The magnetic moment of a magnet is `0.25 A-m^(2)` . It is suspended in a magnetic field of intesity `2 xx 10^(-5)` T . The couple acting on it when deflected by ` 30^(@)` from the magnetic fields is .

To solve the problem, we need to calculate the torque (or couple) acting on a magnet when it is deflected by an angle of \(30^\circ\) in a magnetic field.
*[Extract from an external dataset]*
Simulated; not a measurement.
{"formula": "CsLaP4O12", "space_group": "P2_1", "property": "relaxed structure and ground state", "method": {"name": "PBEsol", "program": "VASP 6.6.1", "in_general": "The crystal is relaxed with density functional theory in VASP, a plane-wave PAW code, using PBEsol, a GGA functional, with spin. DFT starts from a learned potential's guess (PET-MAD or PET-OMat) where that lies near the starting structure, and from the starting structure too where the guess goes far. A few collinear magnetic orders are tried wherever a moment survives, and the relaxation keeps the starting symmetry unless such an order lowers it. All this is at 0 K, for perfectly ordered crystals, without zero-point energy, spin–orbit coupling, a Hubbard U or long-range dispersion forces. VASP gives the energies, forces and stresses, and our own optimiser moves the atoms and the cell, with the stress corrected for the finite cutoff."}, "values": {"volume_Å3_per_atom": 16.41, "density_g_per_cm3": 3.3, "formation_energy_eV_per_atom": -2.547, "band_gap_eV": 5.42, "least_direct_gap_eV": 5.42, "magnetic_order": "none"}, "structure": {"cell": {"a": 7.238, "b": 9.321, "c": 8.87, "beta": 99.26}, "sites": [["Cs", "2a", 0.1752, 0.0041, 0.1793], ["La", "2a", 0.298, 0.8369, 0.6979], ["P", "2a", 0.1458, 0.4625, 0.5441], ["P", "2a", 0.1945, 0.4092, 0.2275], ["P", "2a", 0.416, 0.6109, 0.0717], ["P", "2a", 0.4386, 0.2285, 0.6261], ["O", "2a", 0.0066, 0.8659, 0.8157], ["O", "2a", 0.0403, 0.8897, 0.4905], ["O", "2a", 0.159, 0.5988, 0.6334], ["O", "2a", 0.2281, 0.493, 0.3891], ["O", "2a", 0.2262, 0.5378, 0.1132], ["O", "2a", 0.2889, 0.3525, 0.6413], ["O", "2a", 0.3448, 0.2985, 0.2306], ["O", "2a", 0.3468, 0.0858, 0.5945], ["O", "2a", 0.3576, 0.6832, 0.9226], ["O", "2a", 0.4257, 0.7831, 0.4707], ["O", "2a", 0.4252, 0.0059, 0.9094], ["O", "2a", 0.4536, 0.7358, 0.1987]], "relaxed_in": "PBEsol", "starting_structure": "a measured one from the Crystallography Open Database", "before_relaxation": {"space_group": "P2_1", "cell": {"a": 7.218, "b": 9.254, "c": 8.864, "beta": 99.38}, "sites": [["Cs", "2a", 0.174, 0, 0.1749], ["La", "2a", 0.2978, 0.8346, 0.6973], ["P", "2a", 0.1474, 0.459, 0.544], ["P", "2a", 0.1946, 0.411, 0.2282], ["P", "2a", 0.4168, 0.6121, 0.0731], ["P", "2a", 0.4393, 0.2267, 0.6251], ["O", "2a", 0.005, 0.8675, 0.8175], ["O", "2a", 0.0374, 0.8892, 0.489], ["O", "2a", 0.1624, 0.5924, 0.6349], ["O", "2a", 0.2231, 0.4913, 0.3886], ["O", "2a", 0.2305, 0.54, 0.117], ["O", "2a", 0.2875, 0.3465, 0.6333], ["O", "2a", 0.3433, 0.3007, 0.2329], ["O", "2a", 0.3521, 0.0841, 0.5941], ["O", "2a", 0.3567, 0.6851, 0.9257], ["O", "2a", 0.423, 0.7828, 0.4651], ["O", "2a", 0.4263, 0.0062, 0.9106], ["O", "2a", 0.4607, 0.7361, 0.1993]]}}, "measured": ["Measured at an unlisted temperature: a = 7.218 Å, b = 9.254 Å, c = 8.864 Å and β = 99.38° (Sun et al., Acta Crystallographica E, 2004; COD 2203259). The relaxed volume is 1.1% larger. In the measured cell, the relaxed fractional coordinates put every atom within 0.09 Å of its measured place."], "notes_on_the_results": {"notes": ["Relaxed CsLaP₄O₁₂: space group P2_1, 36 atoms in the primitive cell, 16.41 Å³ per atom, 3.30 g/cm³", "Neighbours: Cs has 10 O at 3.01 to 3.77 Å [2 more O at 4.00 to 4.10 Å]. La has 8 O at 2.40 to 2.59 Å. P1, P2, P3 and P4 have 4 O at 1.48 to 1.63 Å. O1 has 1 P at 1.50 Å, 1 La at 2.51 Å and 2 Cs at 3.50 and 3.62 Å. O2, O3, O7 and O11 have 1 P at 1.49 to 1.50 Å, 1 La at 2.45 to 2.59 Å and 1 Cs at 3.01 to 3.27 Å. O4 and O6 have 2 P at 1.60 to 1.62 Å (130 to 143° apart). O5 has 2 P at 1.61 and 1.63 Å (132° apart) and 1 Cs at 3.58 Å. O8 and O10 have 1 P at 1.49 Å, 1 La at 2.40 to 2.54 Å and 1 Cs at 3.56 to 3.77 Å. O9 has 1 P at 1.48 Å and 1 La at 2.44 Å. O12 has 2 P at 1.61 and 1.62 Å (130° apart) and 1 Cs at 3.20 Å. The shortest Cs–P distance is 3.66 Å.", "Formation energy: −2.547 eV per atom, from bcc Cs (space group Im-3m), double hcp La (space group P6_3/mmc), black P (space group Cmce; measured enthalpies usually start from red P or else from white P, which lies higher) and O₂ molecules.", "Magnetism: no moments survive from a start with parallel spins.", "Band gap (PBEsol): 5.42 eV, direct, at Γ. The valence bands are as high at a point near k = (0, 0.33, 0.5), to within 0.01 eV. Here k is in the reciprocal axes of the conventional cell."]}, "run_times": {"this_calculation": ["The learned potential PET-MAD, first guess at the structure, which DFT may not use (36 atoms): 20 s on 4 vCPUs (AMD EPYC).", "VASP, PBEsol single point, 2 runs (36 atoms): 1.8 min (12 k-points, spin-polarised, light settings) and 4.3 min (40 k-points) on 32 vCPUs.", "The learned potential PET-OMat, finite-difference Hessian to precondition DFT's relaxation (36 atoms): 28 s on 4 vCPUs (Intel Xeon).", "VASP, PBEsol relaxation (36 atoms, 12 k-points, 6 steps): 18 min on 32 vCPUs (AMD EPYC).", "VASP, PBEsol single point with band energies (36 atoms, 16 k-points, bands at 89 k-points): 16 min on 32 vCPUs (Intel Xeon).", "Together these used 21 vCPU-hours."]}}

The formula for torque (\(\tau\)) in a magnetic field is given by: \[ \tau = m \cdot B \cdot \sin(\theta) \] where: - \(m\) is the magnetic moment, - \(B\) is the magnetic field intensity, - \(\theta\) is the angle of deflection. ### Step-by-Step Solution: 1. **Identify the given values:** - Magnetic moment, \(m = 0.25 \, \text{A-m}^2\) - Magnetic field intensity, \(B = 2 \times 10^{-5} \, \text{T}\) - Angle of deflection, \(\theta = 30^\circ\) 2. **Convert the angle to radians if necessary:** - In this case, we can directly use degrees since the sine function can take degrees as input. 3. **Calculate \(\sin(30^\circ)\):** - We know that \(\sin(30^\circ) = \frac{1}{2}\). 4. **Substitute the values into the torque formula:** \[ \tau = m \cdot B \cdot \sin(\theta) = 0.25 \cdot (2 \times 10^{-5}) \cdot \sin(30^\circ) \] \[ \tau = 0.25 \cdot (2 \times 10^{-5}) \cdot \frac{1}{2} \] 5. **Simplify the equation:** - The \(2\) in the numerator and the \(2\) in the denominator cancel out: \[ \tau = 0.25 \cdot 10^{-5} \] 6. **Calculate the final value:** \[ \tau = 0.25 \times 10^{-5} \, \text{N-m} = 2.5 \times 10^{-6} \, \text{N-m} \] ### Final Answer: The couple acting on the magnet when deflected by \(30^\circ\) is \(2.5 \times 10^{-6} \, \text{N-m}\). ---